City Manager Craig Martin said that charging for the first 400 cubic feet at a level needed to run the utility would increase monthly bills on low-level users, a group that includes low-income residents and seniors on fixed incomes. The council implemented the idea to avoid large rate increases on them.
Eliminating the practice would require even larger increases on those low-level users to pay for the utilities than Goodwin proposed, Martin said, and raising those bills by $30 or more would cause more problems than raising them by $10.
The council stopped charging for the first 400 cubic feet after residents complained that the increases would be too much for people on fixed and low incomes.
The demographics of Sweet Home have changed, said Councilor Greg Mahler. “I feel that’s why a lot of water consumption has gone down.”
Sweet Home’s rates are high because the city has incurred debt in its sewer and water systems over the past 15 years, most of it as part of an agreement with the Oregon Department of Environmental Quality, which makes up roughly a third of Sweet Home’s expenses. In addition, the rate includes “depreciation” costs, which is collected to replace infrastructure as it ages.

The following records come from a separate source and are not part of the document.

Relaxed structures: P63/mmc MoTe2(0001) on F-43m BP(110)

5 cells of MoTe2(0001) on 4 of BP(110), with [1-100] along [1-10]; the film is strained by +4.2% and +2.1% in the plane and −2.0% along its normal. The learned potential PET-MAD placed the film on the substrate, for up to three pairs of terminations. DFT then relaxed up to 6 Å on each side of the interface, with the rest of the substrate held and the rest of the film rigid, and the same atoms of each slab alone.

The interface (56 B, 20 Mo, 56 P and 40 Te atoms), relaxed in r2SCAN+rVV10:
172
Lattice="-6.4021 0 0 -3.201 -9.0539 0 0 0 64" pbc="T T F"
P -6.402 -7.967 7.774
P -3.201 -7.967 7.774
P -6.402 -3.44 7.774
P -3.201 -3.44 7.774
B -8.002 -7.024 8.245
B -4.801 -7.024 8.245
B -4.801 -2.498 8.245
B -1.599 -2.498 8.245
B -6.402 -9.05 9.493
B -3.201 -9.05 9.493
P -8.002 -5.627 9.515
P -4.801 -5.627 9.515
B -6.402 -4.523 9.493
B -3.201 -4.523 9.493
P -4.801 -1.1 9.515
P -1.6 -1.1 9.515
P -6.401 -7.926 11.113
P -3.2 -7.926 11.113
B -8.002 -6.792 11.126
B -4.801 -6.792 11.126
P -6.401 -3.399 11.113
P -3.2 -3.399 11.113
B -4.801 -2.265 11.126
B -1.599 -2.265 11.126
P -8.003 -5.659 12.72
P -4.802 -5.659 12.72
B -6.402 -4.527 12.72
B -3.201 -4.527 12.72
P -4.802 -1.132 12.72
P -1.601 -1.132 12.72
B -3.201 0 12.72
B 0 0 12.72
P -6.402 -7.922 14.32
P -3.201 -7.922 14.32
B -8.003 -6.79 14.32
B -4.802 -6.79 14.32
P -6.402 -3.395 14.32
P -3.201 -3.395 14.32
B -4.802 -2.264 14.32
B -1.601 -2.264 14.32
P -8.003 -5.659 15.921
P -4.802 -5.659 15.921
B -6.402 -4.527 15.921
B -3.201 -4.527 15.921
P -4.802 -1.132 15.921
P -1.601 -1.132 15.921
B -3.201 0 15.921
B 0 0 15.921
P -6.402 -7.922 17.521
P -3.201 -7.922 17.521
B -8.003 -6.79 17.521
B -4.802 -6.79 17.521
P -6.402 -3.395 17.521
P -3.201 -3.395 17.521
B -4.802 -2.264 17.521
B -1.601 -2.264 17.521
P -8.003 -5.659 19.122
P -4.802 -5.659 19.122
B -6.402 -4.527 19.122
B -3.201 -4.527 19.122
P -4.802 -1.132 19.122
P -1.601 -1.132 19.122
B -3.201 0 19.122
B 0 0 19.122
P -6.402 -7.922 20.722
P -3.201 -7.922 20.722
B -8.003 -6.79 20.722
B -4.802 -6.79 20.722
P -6.402 -3.395 20.722
P -3.201 -3.395 20.722
B -4.802 -2.264 20.722
B -1.601 -2.264 20.722
P -8.003 -5.659 22.323
P -4.802 -5.659 22.323
B -6.402 -4.527 22.323
B -3.201 -4.527 22.323
P -4.802 -1.132 22.323
P -1.601 -1.132 22.323
B -3.201 0 22.323
B 0 0 22.323
P -6.403 -7.921 23.924
P -3.202 -7.92 23.923
B -8.003 -6.79 23.924
B -4.803 -6.789 23.924
P -6.403 -3.394 23.925
P -3.202 -3.394 23.923
B -4.803 -2.262 23.924
B -1.602 -2.262 23.925
P -8.004 -5.663 25.532
P -4.805 -5.663 25.533
B -6.404 -4.533 25.52
B -3.203 -4.535 25.516
P -4.803 -1.137 25.532
P -1.603 -1.137 25.534
B -6.404 -0.009 25.515
B -3.203 -0.007 25.519
P -6.406 -7.904 27.139
P -3.204 -7.9 27.13
B -8.007 -6.797 27.134
B -4.805 -6.799 27.133
P -6.405 -3.373 27.137
P -3.205 -3.376 27.134
B -4.804 -2.27 27.134
B -1.605 -2.271 27.137
B -6.405 -4.77 28.413
B -3.206 -4.783 28.396
B -3.206 -0.252 28.412
B -6.406 -0.247 28.399
P -8.006 -5.726 28.86
P -4.809 -5.73 28.857
P -4.81 -1.202 28.86
P -1.602 -1.198 28.86
Te -6.427 -7.819 32.007
Te -6.424 -4.178 32.02
Te -3.225 -2.393 32.03
Te -3.224 -5.999 32.062
Te -6.424 -0.545 32.051
Mo -8.538 -7.803 33.796
Mo -5.36 -6.004 33.776
Mo -2.145 -4.182 33.794
Mo -5.346 -2.376 33.78
Mo -2.159 -0.568 33.78
Te -6.419 -7.811 35.542
Te -3.231 -5.996 35.542
Te -6.419 -4.188 35.536
Te -3.228 -2.375 35.543
Te -6.429 -0.566 35.535
Te -8.541 -7.804 39.072
Te -5.34 -5.994 39.072
Te -2.139 -4.183 39.072
Te -5.339 -2.372 39.072
Te -2.139 -0.561 39.072
Mo -6.412 -7.806 40.834
Mo -3.211 -5.995 40.834
Mo -6.412 -4.184 40.834
Mo -3.211 -2.373 40.834
Mo -6.412 -0.563 40.834
Te -8.541 -7.808 42.597
Te -5.34 -5.997 42.597
Te -2.139 -4.186 42.597
Te -5.34 -2.375 42.597
Te -2.139 -0.565 42.597
Te -6.414 -7.805 46.059
Te -3.213 -5.995 46.059
Te -6.414 -4.184 46.059
Te -3.213 -2.373 46.059
Te -6.414 -0.562 46.059
Mo -8.544 -7.805 47.822
Mo -5.343 -5.995 47.822
Mo -2.142 -4.184 47.822
Mo -5.343 -2.373 47.822
Mo -2.142 -0.562 47.822
Te -6.414 -7.807 49.583
Te -3.213 -5.996 49.583
Te -6.414 -4.185 49.583
Te -3.213 -2.374 49.583
Te -6.414 -0.564 49.583
Te -8.518 -7.8 52.948
Te -5.317 -5.989 52.948
Te -2.116 -4.178 52.948
Te -5.317 -2.367 52.948
Te -2.116 -0.556 52.948
Mo -6.391 -7.8 54.705
Mo -3.19 -5.99 54.705
Mo -6.391 -4.179 54.705
Mo -3.19 -2.368 54.705
Mo -6.391 -0.557 54.705
Te -8.517 -7.804 56.463
Te -5.316 -5.993 56.463
Te -2.115 -4.183 56.463
Te -5.316 -2.372 56.463
Te -2.115 -0.561 56.463

The strained slab of P63/mmc MoTe2(0001) alone (20 Mo and 40 Te atoms), relaxed in r2SCAN+rVV10:
60
Lattice="-6.4021 0 0 -3.201 -9.0539 0 0 0 38.4" pbc="T T F"
Te -6.446 -7.812 7.035
Te -3.244 -6.002 7.035
Te -6.446 -4.191 7.035
Te -3.245 -2.38 7.035
Te -6.446 -0.569 7.035
Mo -8.572 -7.812 8.786
Mo -5.371 -6.001 8.786
Mo -2.17 -4.19 8.786
Mo -5.371 -2.38 8.786
Mo -2.17 -0.569 8.786
Te -6.445 -7.812 10.539
Te -3.244 -6.001 10.539
Te -6.445 -4.191 10.539
Te -3.245 -2.38 10.539
Te -6.446 -0.569 10.538
Te -8.559 -7.806 13.947
Te -5.357 -5.995 13.947
Te -2.156 -4.184 13.947
Te -5.357 -2.373 13.947
Te -2.156 -0.563 13.947
Mo -6.43 -7.807 15.71
Mo -3.229 -5.997 15.71
Mo -6.43 -4.186 15.71
Mo -3.229 -2.375 15.71
Mo -6.43 -0.564 15.71
Te -8.559 -7.809 17.472
Te -5.358 -5.998 17.472
Te -2.157 -4.188 17.472
Te -5.358 -2.377 17.472
Te -2.157 -0.566 17.472
Te -6.432 -7.807 20.935
Te -3.231 -5.996 20.935
Te -6.432 -4.185 20.935
Te -3.231 -2.374 20.935
Te -6.432 -0.564 20.935
Mo -8.562 -7.807 22.698
Mo -5.361 -5.996 22.698
Mo -2.16 -4.185 22.698
Mo -5.361 -2.374 22.698
Mo -2.16 -0.564 22.698
Te -6.432 -7.808 24.459
Te -3.231 -5.997 24.459
Te -6.432 -4.187 24.459
Te -3.231 -2.376 24.459
Te -6.432 -0.565 24.459
Te -8.536 -7.801 27.823
Te -5.335 -5.99 27.823
Te -2.134 -4.18 27.823
Te -5.335 -2.369 27.823
Te -2.134 -0.558 27.823
Mo -6.409 -7.802 29.581
Mo -3.208 -5.991 29.581
Mo -6.409 -4.18 29.581
Mo -3.208 -2.369 29.581
Mo -6.409 -0.559 29.581
Te -8.535 -7.806 31.338
Te -5.334 -5.995 31.338
Te -2.133 -4.184 31.338
Te -5.334 -2.373 31.338
Te -2.133 -0.562 31.338

Relaxed structures: R-3m LiPb(11-20) on Fm-3m MgO(100)

3 cells of LiPb(11-20) on 6 of MgO(100), with [2-201] along [011]; the film is strained by +2.7% and −2.9% in the plane and +0.0% along its normal. The learned potential PET-MAD placed the film on the substrate, for up to three pairs of terminations. DFT then relaxed up to 6 Å on each side of the interface, with the rest of the substrate held and the rest of the film rigid, and the same atoms of each slab alone.

The interface (15 Li, 54 Mg, 54 O and 15 Pb atoms), relaxed in r2SCAN+rVV10:
138
Lattice="5.9181 0 0 0 8.8772 0 0 0 43.2" pbc="T T F"
Mg 2.956 0 6.811
Mg 5.915 0 6.811
O 1.477 1.479 6.795
O 4.436 1.479 6.795
Mg 2.956 2.959 6.811
Mg 5.915 2.959 6.811
O 1.477 4.438 6.795
O 4.436 4.438 6.795
Mg 2.956 5.918 6.811
Mg 5.915 5.918 6.811
O 1.477 7.397 6.795
O 4.436 7.397 6.795
O 2.956 -0.001 8.918
O 5.915 -0.001 8.918
Mg 1.477 1.479 8.899
Mg 4.436 1.479 8.899
O 2.956 2.958 8.918
O 5.915 2.958 8.918
Mg 1.477 4.439 8.899
Mg 4.436 4.439 8.899
O 2.956 5.918 8.918
O 5.915 5.918 8.918
Mg 1.477 7.397 8.899
Mg 4.436 7.397 8.899
Mg 2.957 0 10.994
Mg 5.916 0 10.994
O 1.478 1.479 11.011
O 4.437 1.479 11.011
Mg 2.957 2.959 10.994
Mg 5.916 2.959 10.994
O 1.478 4.438 11.011
O 4.437 4.438 11.011
Mg 2.957 5.918 10.994
Mg 5.916 5.918 10.994
O 1.478 7.397 11.011
O 4.437 7.397 11.011
O 0 0 13.094
O 2.959 0 13.094
Mg 1.48 1.48 13.094
Mg 4.439 1.48 13.094
O 0 2.959 13.094
O 2.959 2.959 13.094
Mg 1.48 4.439 13.094
Mg 4.439 4.439 13.094
O 0 5.918 13.094
O 2.959 5.918 13.094
Mg 1.48 7.398 13.094
Mg 4.439 7.398 13.094
Mg 0 0 15.186
Mg 2.959 0 15.186
O 1.48 1.48 15.186
O 4.439 1.48 15.186
Mg 0 2.959 15.186
Mg 2.959 2.959 15.186
O 1.48 4.439 15.186
O 4.439 4.439 15.186
Mg 0 5.918 15.186
Mg 2.959 5.918 15.186
O 1.48 7.398 15.186
O 4.439 7.398 15.186
O 0 0 17.279
O 2.959 0 17.279
Mg 1.48 1.48 17.279
Mg 4.439 1.48 17.279
O 0 2.959 17.279
O 2.959 2.959 17.279
Mg 1.48 4.439 17.279
Mg 4.439 4.439 17.279
O 0 5.918 17.279
O 2.959 5.918 17.279
Mg 1.48 7.398 17.279
Mg 4.439 7.398 17.279
Mg 0 0 19.376
Mg 2.959 0 19.379
O 1.48 1.478 19.377
O 4.439 1.476 19.379
Mg 0 2.959 19.379
Mg 2.96 2.958 19.378
O 1.48 4.436 19.378
O 4.438 4.441 19.378
Mg 0 5.918 19.38
Mg 2.958 5.919 19.378
O 1.479 7.402 19.379
O 4.438 7.4 19.377
O 0 0 21.484
O 2.959 0 21.497
Mg 1.482 1.483 21.477
Mg 4.44 1.482 21.479
O 2.971 2.947 21.473
O 5.909 2.951 21.477
Mg 1.481 4.44 21.48
Mg 4.437 4.437 21.479
O 0.009 5.926 21.477
O 2.946 5.931 21.473
Mg 1.478 7.395 21.479
Mg 4.435 7.395 21.477
O 1.48 1.476 23.522
O 4.425 4.427 23.548
O 1.492 4.451 23.549
O 4.437 7.402 23.522
Mg 2.959 0 23.615
Mg 5.918 0 23.56
Mg 0.031 2.99 23.592
Mg 2.94 2.972 23.579
Mg 2.977 5.906 23.579
Mg 5.886 5.888 23.591
O 4.459 1.483 23.764
O 1.458 7.394 23.764
Li 4.581 1.49 25.787
Li 1.333 7.385 25.787
Pb 1.781 1.562 26.678
Pb 4.133 7.3 26.677
Li 2.952 4.436 26.758
Pb 5.909 4.424 26.765
Pb 5.907 8.87 28.882
Pb 3.943 2.859 29.022
Pb 1.941 5.999 29.019
Li 4.873 5.829 29.248
Li 2.947 8.863 29.156
Li 1.01 3.021 29.25
Pb 1.969 1.477 31.661
Li 4.928 1.477 31.661
Li 2.955 4.436 31.661
Pb 5.914 4.436 31.661
Li 0.982 7.395 31.661
Pb 3.941 7.395 31.661
Li 2.955 0.003 34.104
Li 0.983 2.962 34.104
Li 4.928 5.921 34.104
Pb 5.917 0 34.185
Pb 3.944 2.959 34.185
Pb 1.972 5.918 34.185
Pb 1.97 1.484 36.62
Li 4.93 1.483 36.619
Li 2.957 4.442 36.619
Pb 5.915 4.443 36.62
Li 0.984 7.401 36.619
Pb 3.942 7.402 36.62

The strained slab of R-3m LiPb(11-20) alone (15 Li and 15 Pb atoms), relaxed in r2SCAN+rVV10:
30
Lattice="5.9181 0 0 0 8.8772 0 0 0 23.04" pbc="T T F"
Li 4.915 1.477 6.48
Li 2.943 4.436 6.48
Li 0.97 7.395 6.48
Pb 1.956 1.477 6.554
Pb 5.901 4.436 6.554
Pb 3.929 7.395 6.554
Pb 3.927 2.954 8.929
Pb 1.954 5.913 8.929
Pb 5.899 8.873 8.929
Li 0.967 2.954 9.056
Li 4.913 5.913 9.056
Li 2.94 8.872 9.056
Pb 1.955 1.474 11.519
Li 4.914 1.474 11.519
Li 2.941 4.433 11.519
Pb 5.901 4.433 11.519
Li 0.969 7.392 11.519
Pb 3.928 7.392 11.519
Li 2.942 0 13.962
Li 0.969 2.959 13.962
Pb 3.931 2.956 14.044
Pb 1.958 5.915 14.044
Li 4.914 5.918 13.962
Pb 5.904 8.874 14.044
Pb 1.956 1.481 16.478
Li 4.916 1.48 16.478
Li 2.944 4.439 16.478
Pb 5.902 4.44 16.478
Li 0.971 7.398 16.478
Pb 3.929 7.399 16.478
Relaxed structures: GaAl6P6As

One point defect at a time was put into GaAl6P6As: P vacancy (site 2 of 6); As-on-P antisite (site 6 of 6). The perfect cell has 42 atoms. Its lattice was held, and the atoms relaxed.

GaAl6P6As (R3m), relaxed in SOGGA (VASP):
{"group": "R3m", "cell": {"a": 3.877, "c": 66.468}, "sites": [["Al", "3a", 0, 0, 0.1442], ["Al", "3a", 0, 0, 0.4273], ["Al", "3a", 0, 0, 0.572], ["Al", "3a", 0, 0, 0.7134], ["Al", "3a", 0, 0, 0.8581], ["Al", "3a", 0, 0, 0.9994], ["As", "3a", 0, 0, 0.4641], ["Ga", "3a", 0, 0, 0.2857], ["P", "3a", 0, 0, 0.035], ["P", "3a", 0, 0, 0.1797], ["P", "3a", 0, 0, 0.3211], ["P", "3a", 0, 0, 0.6075], ["P", "3a", 0, 0, 0.749], ["P", "3a", 0, 0, 0.8937]]}

A neutral P vacancy (site 2 of 6) in GaAl6P6As (R3m), 42-atom cell, spin-polarized, relaxed in r2SCAN (our DFT code):
41
Lattice="0 -6.7403 0 5.8372 -3.3701 0 -1.9457 1.1234 22.2425" pbc="T T T"
P 3.941 -6.764 2.295
P 2.015 -3.41 2.265
P 0.046 -0.031 2.295
Al 1.993 -5.642 3.092
Al 0.058 -2.28 3.08
Al 3.937 -2.275 3.092
P 1.957 -5.624 5.481
P 0.017 -2.256 5.475
P 3.903 -2.253 5.481
Al 0.008 -4.498 6.279
Al 3.9 -4.499 6.28
Al 1.954 -1.128 6.279
As 1.912 -7.84 8.746
As -0.037 -4.476 8.746
As 3.849 -4.469 8.754
Al 3.855 -6.716 9.649
Al -0.039 0.02 9.649
Al 1.893 -3.34 9.654
P -0.068 -6.696 12.036
P 3.819 -6.704 12.036
P 1.839 -3.308 12.044
Al 1.883 -5.556 12.817
Al 3.807 -2.223 12.817
Al -0.118 -2.179 12.889
P 1.85 -5.528 15.195
P 3.767 -2.209 15.195
P -0.196 -2.134 15.308
Al 1.836 -7.782 15.93
Al -0.126 -4.439 15.93
Al 3.669 -4.365 16.242
P 2.01 -7.895 18.268
P 0.06 -4.533 18.268
Ga 2.279 -3.563 18.705
Ga 0.112 -6.753 19.071
Ga 3.959 -6.831 19.071
P 2.09 -3.453 21.202
P -1.856 -3.409 21.414
P 0.079 -0.058 21.414
Al 2.036 -5.63 22.15
Al 0.149 -2.333 22.104
Al -1.889 1.052 22.15

A neutral P vacancy (site 2 of 6) in GaAl6P6As (R3m), 42-atom cell, spin-polarized, relaxed in PBEsol (our DFT code):
41
Lattice="0 -6.7302 0 5.8285 -3.3651 0 -1.9428 1.1217 22.2065" pbc="T T T"
P 3.922 -6.749 2.279
P 2.002 -3.399 2.255
P 0.034 -0.022 2.279
Al 1.979 -5.628 3.081
Al 0.046 -2.27 3.065
Al 3.921 -2.265 3.081
P 1.951 -5.613 5.467
P 0.012 -2.25 5.458
P 3.894 -2.248 5.467
Al 0.006 -4.489 6.265
Al 3.893 -4.491 6.268
Al 1.948 -1.125 6.265
As 1.913 -7.831 8.731
As -0.033 -4.472 8.731
As 3.848 -4.465 8.743
Al 3.855 -6.711 9.644
Al 1.894 -3.337 9.648
Al -0.032 0.017 9.644
P -0.052 -6.69 12.029
P 3.826 -6.705 12.029
P 1.843 -3.308 12.034
Al 1.898 -5.551 12.811
Al 3.814 -2.234 12.811
Al -0.108 -2.181 12.881
P 1.875 -5.518 15.188
P 3.773 -2.23 15.188
P -0.188 -2.135 15.293
Al 1.845 -7.776 15.9
Al -0.115 -4.44 15.9
Al 3.69 -4.374 16.273
P 2.014 -7.871 18.239
P 0.052 -4.539 18.239
Ga 2.266 -3.552 18.679
Ga 3.973 -6.78 19.017
Ga 0.086 -0.051 19.017
P 2.069 -3.438 21.151
P -1.866 -3.388 21.364
P 0.059 -0.055 21.364
Al 2.015 -5.613 22.099
Al 0.137 -2.322 22.065
Al -1.903 1.061 22.099

A neutral P vacancy (site 2 of 6) in GaAl6P6As (R3m), 42-atom cell, spin-polarized, relaxed in SOGGA (VASP):
41
Lattice="0 -6.7158 0 5.816 -3.3579 0 -1.9387 1.1193 22.1561" pbc="T T T"
P 1.992 -3.389 2.242
P 3.907 -6.732 2.264
P 0.029 -0.018 2.264
Al 0.041 -2.262 3.048
Al 1.97 -5.613 3.069
Al 3.908 -2.257 3.069
P 1.947 -5.601 5.449
P 0.011 -2.245 5.437
P 3.885 -2.243 5.449
Al 0.005 -4.479 6.246
Al 1.943 -1.123 6.246
Al 3.885 -4.481 6.252
As 1.913 -7.817 8.71
As -0.029 -4.464 8.71
As 3.844 -4.458 8.725
Al 3.851 -6.7 9.632
Al 1.894 -3.332 9.635
Al -0.027 0.015 9.632
P -0.04 -6.679 12.012
P 3.826 -6.699 12.012
P 1.845 -3.304 12.017
Al 1.906 -5.542 12.794
Al 3.814 -2.238 12.794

The council has not adopted rate recommendations that pay for all of those kinds of costs because the rate increases would have been more substantial than they have been in recent years.
That’s something other communities haven’t had to do yet, Hobbs said. “Their cost to produce their water is still less. They do not carry the debt load we carry.”
Their rates will remain lower until they have to replace infrastructure the way Sweet Home has had to, he said, noting that while he doesn’t like rate increases, he thinks the city should take care of the replacement costs now to head off future debt and rate increases, to avoid “kicking the can” down the road. Even if the city doesn’t collect all of it, it should still collect part of it.
The city needs to plan for the future, so it and the residents aren’t in this position again, Hobbs said.
Mayor Jim Gourley said that if Sweet Home were not paying off debt for repairing the sewer system and building a new water plant, its rates would be more competitive with other communities, Gourley said.
Councilors balked at Goodwin’s belief that decreasing rates would increase consumption.
“You can’t guarantee it,” Gourley said. “I don’t think, in good conscience, I could do this because we’re saying, ‘hopefully, we sell more.’”
And if the city doesn’t collect what it needs to operate the water and sewer utilities, it’ll be in deep trouble, Mahler said. He’s concerned about not raising enough revenue to pay for the utility, but he’s also concerned about raising rates too much at a time when residents are facing other increases, like a proposed increase in the cost of garbage collection service.
“If we leave the rates alone and do nothing, what’s the consequences?”
If it’s all too much, “citizens are gong to start balking at it,” he said. At the same time, he said, he hates “playing it close to the vest” with revenues and expenses.
Adams said it would use up projected carryovers, although it would meet the absolute minimum requirements for funding this year.
Adams suggested leaving wastewater rates along and increasing water rates this year, and Trask said that seemed to be the consensus among councilors. The councilors and Adams began plugging in different rate increases for water but failed to come to a consensus on how much to increase it.
Goodwin suggested hiring a consultant and studying the rate structure, like the city did in 1999 when it developed the current rate structure.
Adams said that could work if he can move ahead in sending out requests for proposals right away for the study.
“It’s running tight,” Adams said. “Can we do it? Yeah. It’s not necessarily the recommended (choice).”
“I think, as a group, we want to get this done as soon as possible,” Trask said.
It won’t be fast, but if Adams can get started right away, and if he can get results by the end of the calendar year, he said, “we’re doing pretty good.”
Goodwin said he would work up some numbers that the other councilors might like that would also meet revenue requirements and present them at the next council meeting, July 14.